### INSTRUCTIONS FOR THE TASK
In the data below, the answer is the run of lines from the line containing "In4BAs5 (I-4), relaxed in HSE06" through the line containing "In4AlAs5 (I-4), relaxed in PBE0", both included; print it exactly and nothing else.

### Saved data entries
---

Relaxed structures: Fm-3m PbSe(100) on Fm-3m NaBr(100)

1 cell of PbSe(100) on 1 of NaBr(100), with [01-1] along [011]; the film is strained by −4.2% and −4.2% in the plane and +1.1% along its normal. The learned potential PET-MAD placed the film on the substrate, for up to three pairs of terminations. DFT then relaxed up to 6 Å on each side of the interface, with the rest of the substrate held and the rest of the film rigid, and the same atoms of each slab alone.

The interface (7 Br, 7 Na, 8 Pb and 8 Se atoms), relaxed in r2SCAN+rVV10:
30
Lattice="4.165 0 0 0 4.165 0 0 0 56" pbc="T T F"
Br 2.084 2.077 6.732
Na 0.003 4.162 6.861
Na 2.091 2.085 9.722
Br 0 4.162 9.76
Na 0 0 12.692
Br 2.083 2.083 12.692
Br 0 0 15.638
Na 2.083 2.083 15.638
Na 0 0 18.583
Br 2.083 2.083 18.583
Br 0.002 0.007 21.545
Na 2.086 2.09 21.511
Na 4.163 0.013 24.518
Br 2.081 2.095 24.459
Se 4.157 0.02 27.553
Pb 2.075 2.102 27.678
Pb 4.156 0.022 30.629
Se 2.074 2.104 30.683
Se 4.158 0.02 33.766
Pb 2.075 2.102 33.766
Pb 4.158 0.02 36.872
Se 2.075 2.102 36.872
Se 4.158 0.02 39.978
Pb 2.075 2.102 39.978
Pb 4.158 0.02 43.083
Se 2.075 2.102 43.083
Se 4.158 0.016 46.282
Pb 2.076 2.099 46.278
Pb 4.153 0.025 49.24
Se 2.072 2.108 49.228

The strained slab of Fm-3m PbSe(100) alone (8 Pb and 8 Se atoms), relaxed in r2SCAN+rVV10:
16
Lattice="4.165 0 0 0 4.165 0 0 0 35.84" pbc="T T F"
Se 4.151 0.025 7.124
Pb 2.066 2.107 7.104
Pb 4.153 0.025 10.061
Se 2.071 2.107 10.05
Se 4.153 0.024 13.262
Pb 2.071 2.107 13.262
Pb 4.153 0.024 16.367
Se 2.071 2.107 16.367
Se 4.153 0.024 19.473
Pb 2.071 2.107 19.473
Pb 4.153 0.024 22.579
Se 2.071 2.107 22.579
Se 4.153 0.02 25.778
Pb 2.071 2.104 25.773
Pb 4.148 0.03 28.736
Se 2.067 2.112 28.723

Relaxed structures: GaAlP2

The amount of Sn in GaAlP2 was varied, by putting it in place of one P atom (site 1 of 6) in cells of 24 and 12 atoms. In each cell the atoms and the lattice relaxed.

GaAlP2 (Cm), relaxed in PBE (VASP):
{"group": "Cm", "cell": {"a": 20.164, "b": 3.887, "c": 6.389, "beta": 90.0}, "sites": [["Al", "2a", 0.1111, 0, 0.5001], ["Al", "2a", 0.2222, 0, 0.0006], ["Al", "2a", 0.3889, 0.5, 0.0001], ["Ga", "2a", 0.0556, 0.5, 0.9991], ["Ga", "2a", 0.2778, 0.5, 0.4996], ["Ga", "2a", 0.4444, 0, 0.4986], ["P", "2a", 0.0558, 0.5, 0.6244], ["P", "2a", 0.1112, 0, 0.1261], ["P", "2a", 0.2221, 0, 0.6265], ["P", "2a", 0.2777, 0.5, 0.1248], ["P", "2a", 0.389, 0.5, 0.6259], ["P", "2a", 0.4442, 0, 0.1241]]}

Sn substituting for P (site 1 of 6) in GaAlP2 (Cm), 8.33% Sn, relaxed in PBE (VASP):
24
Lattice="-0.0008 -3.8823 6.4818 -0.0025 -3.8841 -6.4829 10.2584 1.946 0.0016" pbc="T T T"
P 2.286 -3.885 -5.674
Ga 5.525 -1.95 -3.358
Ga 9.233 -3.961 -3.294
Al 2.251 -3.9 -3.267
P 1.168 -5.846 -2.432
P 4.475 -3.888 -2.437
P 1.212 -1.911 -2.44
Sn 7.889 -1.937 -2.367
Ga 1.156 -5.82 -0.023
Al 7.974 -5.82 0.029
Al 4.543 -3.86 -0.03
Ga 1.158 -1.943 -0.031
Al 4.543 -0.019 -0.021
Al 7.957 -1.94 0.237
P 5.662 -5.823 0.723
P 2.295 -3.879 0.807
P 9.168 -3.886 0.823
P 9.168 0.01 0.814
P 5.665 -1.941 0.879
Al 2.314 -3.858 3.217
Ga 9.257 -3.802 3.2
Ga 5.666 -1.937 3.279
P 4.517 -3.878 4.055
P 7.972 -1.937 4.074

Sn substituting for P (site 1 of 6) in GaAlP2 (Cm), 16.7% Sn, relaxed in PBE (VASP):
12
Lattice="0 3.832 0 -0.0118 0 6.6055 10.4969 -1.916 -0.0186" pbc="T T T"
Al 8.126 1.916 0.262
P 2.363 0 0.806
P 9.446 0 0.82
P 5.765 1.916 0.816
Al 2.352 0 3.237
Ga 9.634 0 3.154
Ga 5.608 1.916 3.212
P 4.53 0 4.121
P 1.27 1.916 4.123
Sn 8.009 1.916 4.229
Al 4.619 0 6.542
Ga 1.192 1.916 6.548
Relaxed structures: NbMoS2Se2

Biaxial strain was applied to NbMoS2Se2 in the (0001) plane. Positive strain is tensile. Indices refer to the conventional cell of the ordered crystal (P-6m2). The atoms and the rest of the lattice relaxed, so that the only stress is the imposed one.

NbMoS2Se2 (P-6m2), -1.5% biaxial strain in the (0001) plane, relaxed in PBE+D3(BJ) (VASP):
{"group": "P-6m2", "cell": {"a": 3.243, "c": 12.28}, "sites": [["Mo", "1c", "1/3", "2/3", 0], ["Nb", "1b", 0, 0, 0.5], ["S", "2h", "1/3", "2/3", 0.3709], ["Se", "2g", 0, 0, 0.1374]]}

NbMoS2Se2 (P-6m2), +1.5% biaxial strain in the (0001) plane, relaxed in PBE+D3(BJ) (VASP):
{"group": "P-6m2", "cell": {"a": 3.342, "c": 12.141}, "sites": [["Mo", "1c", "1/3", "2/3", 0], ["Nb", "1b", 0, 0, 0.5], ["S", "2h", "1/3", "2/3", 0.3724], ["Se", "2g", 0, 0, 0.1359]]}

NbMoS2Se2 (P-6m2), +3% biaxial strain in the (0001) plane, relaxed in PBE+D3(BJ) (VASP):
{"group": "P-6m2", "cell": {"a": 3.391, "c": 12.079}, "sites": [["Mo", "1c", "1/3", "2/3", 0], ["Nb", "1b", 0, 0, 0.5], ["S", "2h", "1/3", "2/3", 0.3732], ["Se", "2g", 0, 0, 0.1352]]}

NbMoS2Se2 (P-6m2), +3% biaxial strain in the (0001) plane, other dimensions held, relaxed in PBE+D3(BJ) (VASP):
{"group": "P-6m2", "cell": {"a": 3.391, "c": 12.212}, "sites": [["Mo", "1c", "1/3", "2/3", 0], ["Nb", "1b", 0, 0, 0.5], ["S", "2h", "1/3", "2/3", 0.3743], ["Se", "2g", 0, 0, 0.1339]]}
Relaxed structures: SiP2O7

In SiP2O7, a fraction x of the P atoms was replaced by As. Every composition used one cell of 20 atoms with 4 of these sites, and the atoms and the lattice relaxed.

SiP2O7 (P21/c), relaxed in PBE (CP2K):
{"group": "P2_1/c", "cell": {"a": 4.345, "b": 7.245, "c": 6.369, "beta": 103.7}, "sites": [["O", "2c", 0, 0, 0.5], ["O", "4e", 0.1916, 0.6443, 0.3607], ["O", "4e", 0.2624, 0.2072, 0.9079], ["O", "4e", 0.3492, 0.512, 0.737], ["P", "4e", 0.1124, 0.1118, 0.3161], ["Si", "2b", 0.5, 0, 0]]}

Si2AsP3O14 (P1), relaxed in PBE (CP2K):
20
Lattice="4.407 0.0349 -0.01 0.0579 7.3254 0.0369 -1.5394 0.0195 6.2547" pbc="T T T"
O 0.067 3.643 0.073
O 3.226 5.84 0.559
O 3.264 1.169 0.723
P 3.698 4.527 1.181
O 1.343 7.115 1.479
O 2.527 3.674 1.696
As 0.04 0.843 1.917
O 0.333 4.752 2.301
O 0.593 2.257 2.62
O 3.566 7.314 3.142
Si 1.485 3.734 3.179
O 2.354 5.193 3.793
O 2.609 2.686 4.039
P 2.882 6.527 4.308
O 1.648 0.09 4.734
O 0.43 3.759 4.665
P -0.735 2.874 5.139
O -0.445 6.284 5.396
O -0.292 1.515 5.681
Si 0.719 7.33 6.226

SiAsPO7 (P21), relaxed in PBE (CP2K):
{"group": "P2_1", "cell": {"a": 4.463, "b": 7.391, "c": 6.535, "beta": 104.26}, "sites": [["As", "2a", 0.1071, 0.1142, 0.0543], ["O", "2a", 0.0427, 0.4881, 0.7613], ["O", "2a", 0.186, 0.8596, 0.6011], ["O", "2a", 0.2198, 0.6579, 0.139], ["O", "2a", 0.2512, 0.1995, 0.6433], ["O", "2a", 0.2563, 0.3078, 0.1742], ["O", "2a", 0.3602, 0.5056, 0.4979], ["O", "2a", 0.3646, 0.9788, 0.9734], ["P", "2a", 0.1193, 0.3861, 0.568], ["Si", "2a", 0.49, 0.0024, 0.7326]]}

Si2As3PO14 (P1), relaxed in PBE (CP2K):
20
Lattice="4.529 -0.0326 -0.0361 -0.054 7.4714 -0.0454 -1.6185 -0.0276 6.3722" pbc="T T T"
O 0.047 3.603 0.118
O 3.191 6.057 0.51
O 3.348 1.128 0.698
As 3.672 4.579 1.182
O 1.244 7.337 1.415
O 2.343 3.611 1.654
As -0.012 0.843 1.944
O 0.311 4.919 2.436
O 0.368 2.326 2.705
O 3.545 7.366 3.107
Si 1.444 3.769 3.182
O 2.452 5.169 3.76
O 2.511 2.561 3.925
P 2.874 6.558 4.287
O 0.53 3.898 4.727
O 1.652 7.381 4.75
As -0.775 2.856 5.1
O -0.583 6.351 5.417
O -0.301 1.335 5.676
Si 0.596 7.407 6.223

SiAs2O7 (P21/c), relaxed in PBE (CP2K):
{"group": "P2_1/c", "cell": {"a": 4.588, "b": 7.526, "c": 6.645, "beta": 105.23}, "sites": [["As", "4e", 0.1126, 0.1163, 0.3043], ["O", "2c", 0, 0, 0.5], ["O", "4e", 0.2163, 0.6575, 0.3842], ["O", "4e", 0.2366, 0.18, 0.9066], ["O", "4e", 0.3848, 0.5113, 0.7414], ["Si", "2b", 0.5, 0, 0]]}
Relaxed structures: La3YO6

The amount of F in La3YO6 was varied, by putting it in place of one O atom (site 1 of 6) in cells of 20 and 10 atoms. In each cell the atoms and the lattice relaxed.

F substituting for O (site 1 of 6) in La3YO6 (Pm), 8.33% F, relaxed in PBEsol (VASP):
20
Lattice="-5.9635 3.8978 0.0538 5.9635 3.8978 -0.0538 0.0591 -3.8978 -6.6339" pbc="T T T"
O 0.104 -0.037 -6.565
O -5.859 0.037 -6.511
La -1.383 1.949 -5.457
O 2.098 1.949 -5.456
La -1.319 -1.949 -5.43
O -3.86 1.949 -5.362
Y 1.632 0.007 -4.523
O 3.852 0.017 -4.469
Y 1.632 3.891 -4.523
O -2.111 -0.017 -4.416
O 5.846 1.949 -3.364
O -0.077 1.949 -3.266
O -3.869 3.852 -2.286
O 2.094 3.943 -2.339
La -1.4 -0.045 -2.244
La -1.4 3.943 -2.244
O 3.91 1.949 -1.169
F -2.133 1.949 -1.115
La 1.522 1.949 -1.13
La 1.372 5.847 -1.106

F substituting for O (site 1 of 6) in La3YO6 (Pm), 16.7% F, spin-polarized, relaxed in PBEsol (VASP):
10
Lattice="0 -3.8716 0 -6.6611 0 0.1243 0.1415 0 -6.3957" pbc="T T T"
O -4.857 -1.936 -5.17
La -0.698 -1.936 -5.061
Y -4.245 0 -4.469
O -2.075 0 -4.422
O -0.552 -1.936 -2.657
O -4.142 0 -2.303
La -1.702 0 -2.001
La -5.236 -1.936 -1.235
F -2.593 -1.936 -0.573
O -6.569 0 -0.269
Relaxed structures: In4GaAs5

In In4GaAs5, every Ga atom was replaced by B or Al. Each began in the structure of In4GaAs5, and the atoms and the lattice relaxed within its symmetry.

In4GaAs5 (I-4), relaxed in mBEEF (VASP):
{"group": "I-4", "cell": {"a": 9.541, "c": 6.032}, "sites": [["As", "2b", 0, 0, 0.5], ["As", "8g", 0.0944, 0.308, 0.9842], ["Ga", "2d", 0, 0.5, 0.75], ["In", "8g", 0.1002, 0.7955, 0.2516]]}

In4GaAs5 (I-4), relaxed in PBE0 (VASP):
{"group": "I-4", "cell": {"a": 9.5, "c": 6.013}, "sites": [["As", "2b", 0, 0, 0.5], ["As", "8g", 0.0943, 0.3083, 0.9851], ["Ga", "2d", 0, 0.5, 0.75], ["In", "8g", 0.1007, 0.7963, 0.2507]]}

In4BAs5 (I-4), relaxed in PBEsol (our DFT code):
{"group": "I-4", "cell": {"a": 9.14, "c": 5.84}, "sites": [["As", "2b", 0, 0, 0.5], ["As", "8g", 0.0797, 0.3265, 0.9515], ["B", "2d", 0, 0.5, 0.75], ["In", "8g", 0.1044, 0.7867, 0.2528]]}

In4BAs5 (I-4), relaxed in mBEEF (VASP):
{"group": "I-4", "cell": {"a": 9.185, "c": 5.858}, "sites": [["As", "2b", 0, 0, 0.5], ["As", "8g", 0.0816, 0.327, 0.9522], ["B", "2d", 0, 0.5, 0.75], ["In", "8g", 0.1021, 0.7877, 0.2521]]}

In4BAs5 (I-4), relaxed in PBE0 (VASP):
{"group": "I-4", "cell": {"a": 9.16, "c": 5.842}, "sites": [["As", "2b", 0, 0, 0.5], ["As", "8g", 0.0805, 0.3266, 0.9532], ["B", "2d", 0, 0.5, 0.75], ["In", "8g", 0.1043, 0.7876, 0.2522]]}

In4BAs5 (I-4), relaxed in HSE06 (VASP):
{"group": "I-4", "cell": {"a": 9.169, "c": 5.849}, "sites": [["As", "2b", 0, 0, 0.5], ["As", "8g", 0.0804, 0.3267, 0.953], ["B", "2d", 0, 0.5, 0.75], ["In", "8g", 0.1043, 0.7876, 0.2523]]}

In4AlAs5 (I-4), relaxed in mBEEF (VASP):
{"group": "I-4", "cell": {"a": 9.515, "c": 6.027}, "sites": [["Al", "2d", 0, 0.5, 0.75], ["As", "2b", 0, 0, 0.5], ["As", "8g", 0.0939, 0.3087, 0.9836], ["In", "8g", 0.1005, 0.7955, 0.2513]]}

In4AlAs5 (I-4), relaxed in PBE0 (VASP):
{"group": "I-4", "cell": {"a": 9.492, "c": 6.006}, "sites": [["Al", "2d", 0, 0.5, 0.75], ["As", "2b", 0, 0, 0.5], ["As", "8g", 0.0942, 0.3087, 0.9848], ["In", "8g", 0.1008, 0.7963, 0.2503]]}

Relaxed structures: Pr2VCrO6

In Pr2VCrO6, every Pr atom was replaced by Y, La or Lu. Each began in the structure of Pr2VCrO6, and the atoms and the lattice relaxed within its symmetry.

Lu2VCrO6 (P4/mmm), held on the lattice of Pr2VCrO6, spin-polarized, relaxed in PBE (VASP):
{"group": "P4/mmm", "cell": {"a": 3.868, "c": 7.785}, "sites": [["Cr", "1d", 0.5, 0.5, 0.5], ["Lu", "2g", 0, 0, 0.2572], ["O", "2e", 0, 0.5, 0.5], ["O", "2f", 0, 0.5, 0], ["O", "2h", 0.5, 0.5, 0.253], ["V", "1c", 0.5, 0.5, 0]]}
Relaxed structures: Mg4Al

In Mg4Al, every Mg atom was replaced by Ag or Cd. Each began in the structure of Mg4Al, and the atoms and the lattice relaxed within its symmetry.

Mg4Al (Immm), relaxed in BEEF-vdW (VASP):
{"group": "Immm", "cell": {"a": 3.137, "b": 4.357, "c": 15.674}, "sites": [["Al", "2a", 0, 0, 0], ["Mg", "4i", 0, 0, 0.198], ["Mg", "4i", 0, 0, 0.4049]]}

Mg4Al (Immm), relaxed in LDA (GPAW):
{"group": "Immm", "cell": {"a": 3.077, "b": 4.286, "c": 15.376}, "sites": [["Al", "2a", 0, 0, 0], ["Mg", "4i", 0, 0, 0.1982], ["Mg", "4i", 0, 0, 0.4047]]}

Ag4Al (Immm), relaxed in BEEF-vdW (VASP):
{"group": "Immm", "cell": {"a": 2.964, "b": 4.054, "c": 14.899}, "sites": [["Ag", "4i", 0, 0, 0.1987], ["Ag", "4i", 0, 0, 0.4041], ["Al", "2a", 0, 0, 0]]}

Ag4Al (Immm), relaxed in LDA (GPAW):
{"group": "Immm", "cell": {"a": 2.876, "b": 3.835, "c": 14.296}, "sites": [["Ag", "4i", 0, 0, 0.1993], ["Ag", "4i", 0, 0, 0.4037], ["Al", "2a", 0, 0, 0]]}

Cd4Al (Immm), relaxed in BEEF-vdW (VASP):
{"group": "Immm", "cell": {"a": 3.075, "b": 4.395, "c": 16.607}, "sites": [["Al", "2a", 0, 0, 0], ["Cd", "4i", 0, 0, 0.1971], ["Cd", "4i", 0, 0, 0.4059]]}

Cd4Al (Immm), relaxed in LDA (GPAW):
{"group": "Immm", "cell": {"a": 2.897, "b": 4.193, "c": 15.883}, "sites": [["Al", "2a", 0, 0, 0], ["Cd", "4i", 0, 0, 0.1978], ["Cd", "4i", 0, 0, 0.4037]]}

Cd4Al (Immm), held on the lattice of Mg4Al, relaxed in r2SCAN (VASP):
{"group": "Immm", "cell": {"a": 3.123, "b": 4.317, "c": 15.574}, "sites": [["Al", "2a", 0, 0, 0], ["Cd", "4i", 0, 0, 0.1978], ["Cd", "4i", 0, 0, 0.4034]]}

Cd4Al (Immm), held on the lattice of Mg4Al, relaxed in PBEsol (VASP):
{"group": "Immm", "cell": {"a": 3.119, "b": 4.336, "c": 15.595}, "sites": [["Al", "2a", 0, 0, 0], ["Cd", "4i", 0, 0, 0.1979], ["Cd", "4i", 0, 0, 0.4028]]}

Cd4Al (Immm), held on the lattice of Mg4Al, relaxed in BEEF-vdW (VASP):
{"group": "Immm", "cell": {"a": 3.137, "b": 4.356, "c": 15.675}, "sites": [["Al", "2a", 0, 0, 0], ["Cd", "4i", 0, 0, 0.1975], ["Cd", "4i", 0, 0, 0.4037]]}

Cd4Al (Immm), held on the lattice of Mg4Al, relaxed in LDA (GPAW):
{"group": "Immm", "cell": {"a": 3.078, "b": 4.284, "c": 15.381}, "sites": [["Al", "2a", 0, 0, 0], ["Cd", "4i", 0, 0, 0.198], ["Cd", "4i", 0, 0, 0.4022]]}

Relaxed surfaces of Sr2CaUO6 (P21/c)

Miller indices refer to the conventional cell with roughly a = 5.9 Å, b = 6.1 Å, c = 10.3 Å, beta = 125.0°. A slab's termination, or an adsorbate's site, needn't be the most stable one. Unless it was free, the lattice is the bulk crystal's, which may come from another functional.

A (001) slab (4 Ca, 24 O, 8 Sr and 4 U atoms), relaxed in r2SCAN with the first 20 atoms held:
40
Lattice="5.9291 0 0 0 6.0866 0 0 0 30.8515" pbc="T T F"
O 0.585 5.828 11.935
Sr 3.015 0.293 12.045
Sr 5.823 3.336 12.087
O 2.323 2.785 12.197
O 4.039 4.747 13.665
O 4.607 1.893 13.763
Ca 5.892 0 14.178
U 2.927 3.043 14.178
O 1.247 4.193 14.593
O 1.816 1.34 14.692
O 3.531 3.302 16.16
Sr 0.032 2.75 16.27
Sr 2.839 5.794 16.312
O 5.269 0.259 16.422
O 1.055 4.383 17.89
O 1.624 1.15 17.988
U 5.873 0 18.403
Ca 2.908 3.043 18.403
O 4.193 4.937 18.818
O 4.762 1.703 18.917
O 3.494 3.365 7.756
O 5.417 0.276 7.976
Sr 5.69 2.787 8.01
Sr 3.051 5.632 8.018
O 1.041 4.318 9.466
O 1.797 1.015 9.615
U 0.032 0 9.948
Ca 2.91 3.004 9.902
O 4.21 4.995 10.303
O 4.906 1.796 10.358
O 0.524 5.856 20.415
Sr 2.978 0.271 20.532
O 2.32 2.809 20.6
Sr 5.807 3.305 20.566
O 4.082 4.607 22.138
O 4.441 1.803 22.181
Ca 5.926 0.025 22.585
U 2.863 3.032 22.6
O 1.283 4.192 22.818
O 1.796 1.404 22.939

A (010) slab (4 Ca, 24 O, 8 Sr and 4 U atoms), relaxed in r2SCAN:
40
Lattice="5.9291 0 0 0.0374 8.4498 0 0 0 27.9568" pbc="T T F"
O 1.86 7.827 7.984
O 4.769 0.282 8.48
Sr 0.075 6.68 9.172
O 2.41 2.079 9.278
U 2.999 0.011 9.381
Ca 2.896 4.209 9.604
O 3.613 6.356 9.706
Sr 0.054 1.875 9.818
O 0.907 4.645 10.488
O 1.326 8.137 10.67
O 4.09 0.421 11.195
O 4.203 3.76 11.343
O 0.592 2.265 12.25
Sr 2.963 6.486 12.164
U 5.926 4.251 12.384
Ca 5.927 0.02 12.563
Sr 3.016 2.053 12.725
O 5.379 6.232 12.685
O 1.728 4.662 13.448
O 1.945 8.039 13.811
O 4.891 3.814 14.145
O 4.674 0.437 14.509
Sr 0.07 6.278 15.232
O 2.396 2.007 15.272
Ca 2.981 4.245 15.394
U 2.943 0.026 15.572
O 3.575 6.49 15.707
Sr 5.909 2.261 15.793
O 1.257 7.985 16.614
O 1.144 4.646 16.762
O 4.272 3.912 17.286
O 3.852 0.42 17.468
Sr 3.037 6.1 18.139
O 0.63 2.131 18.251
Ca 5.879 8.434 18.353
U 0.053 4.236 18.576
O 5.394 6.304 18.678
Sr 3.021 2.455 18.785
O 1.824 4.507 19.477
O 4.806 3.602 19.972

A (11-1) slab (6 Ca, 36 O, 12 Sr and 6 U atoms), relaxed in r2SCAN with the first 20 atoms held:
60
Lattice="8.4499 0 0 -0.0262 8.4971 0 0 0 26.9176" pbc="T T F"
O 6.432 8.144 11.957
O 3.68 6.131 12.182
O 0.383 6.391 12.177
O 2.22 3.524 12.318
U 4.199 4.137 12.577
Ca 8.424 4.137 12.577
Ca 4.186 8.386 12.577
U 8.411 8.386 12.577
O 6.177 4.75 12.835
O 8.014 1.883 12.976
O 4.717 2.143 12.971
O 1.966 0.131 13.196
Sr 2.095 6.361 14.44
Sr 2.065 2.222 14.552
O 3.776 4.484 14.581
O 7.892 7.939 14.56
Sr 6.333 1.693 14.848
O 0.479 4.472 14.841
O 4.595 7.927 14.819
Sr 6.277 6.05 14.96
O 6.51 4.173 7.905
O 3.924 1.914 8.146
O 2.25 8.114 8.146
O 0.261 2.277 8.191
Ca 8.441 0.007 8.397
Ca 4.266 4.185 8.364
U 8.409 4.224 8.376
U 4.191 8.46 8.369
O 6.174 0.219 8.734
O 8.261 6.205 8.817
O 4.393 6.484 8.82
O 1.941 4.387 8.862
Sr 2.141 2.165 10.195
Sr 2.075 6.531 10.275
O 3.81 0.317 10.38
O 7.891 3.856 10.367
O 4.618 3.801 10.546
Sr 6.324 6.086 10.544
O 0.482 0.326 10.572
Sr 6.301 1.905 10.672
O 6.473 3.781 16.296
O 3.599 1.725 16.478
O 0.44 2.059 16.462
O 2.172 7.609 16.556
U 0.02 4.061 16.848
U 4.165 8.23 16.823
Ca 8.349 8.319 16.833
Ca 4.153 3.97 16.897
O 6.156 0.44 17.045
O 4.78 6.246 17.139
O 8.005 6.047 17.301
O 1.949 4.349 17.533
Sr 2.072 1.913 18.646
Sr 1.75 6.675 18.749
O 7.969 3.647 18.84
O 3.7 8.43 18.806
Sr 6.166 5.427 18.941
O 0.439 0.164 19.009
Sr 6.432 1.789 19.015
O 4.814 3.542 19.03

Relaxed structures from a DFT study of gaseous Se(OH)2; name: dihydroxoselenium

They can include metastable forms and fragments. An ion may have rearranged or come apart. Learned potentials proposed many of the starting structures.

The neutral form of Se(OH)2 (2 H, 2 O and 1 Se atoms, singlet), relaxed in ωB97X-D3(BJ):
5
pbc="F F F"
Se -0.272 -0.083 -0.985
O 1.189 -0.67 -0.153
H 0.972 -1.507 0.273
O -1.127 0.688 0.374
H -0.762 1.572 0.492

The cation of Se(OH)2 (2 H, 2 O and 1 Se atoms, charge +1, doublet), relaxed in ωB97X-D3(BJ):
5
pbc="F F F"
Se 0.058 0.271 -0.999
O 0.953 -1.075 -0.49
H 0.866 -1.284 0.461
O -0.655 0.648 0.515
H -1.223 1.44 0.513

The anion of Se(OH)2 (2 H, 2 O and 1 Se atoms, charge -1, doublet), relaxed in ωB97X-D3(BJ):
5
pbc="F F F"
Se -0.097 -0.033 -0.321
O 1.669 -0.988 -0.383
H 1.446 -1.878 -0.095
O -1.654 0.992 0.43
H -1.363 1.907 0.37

---

### RESPONSE FOR THIS EXERCISE
In4BAs5 (I-4), relaxed in HSE06 (VASP):
{"group": "I-4", "cell": {"a": 9.169, "c": 5.849}, "sites": [["As", "2b", 0, 0, 0.5], ["As", "8g", 0.0804, 0.3267, 0.953], ["B", "2d", 0, 0.5, 0.75], ["In", "8g", 0.1043, 0.7876, 0.2523]]}

In4AlAs5 (I-4), relaxed in mBEEF (VASP):
{"group": "I-4", "cell": {"a": 9.515, "c": 6.027}, "sites": [["Al", "2d", 0, 0.5, 0.75], ["As", "2b", 0, 0, 0.5], ["As", "8g", 0.0939, 0.3087, 0.9836], ["In", "8g", 0.1005, 0.7955, 0.2513]]}

In4AlAs5 (I-4), relaxed in PBE0 (VASP):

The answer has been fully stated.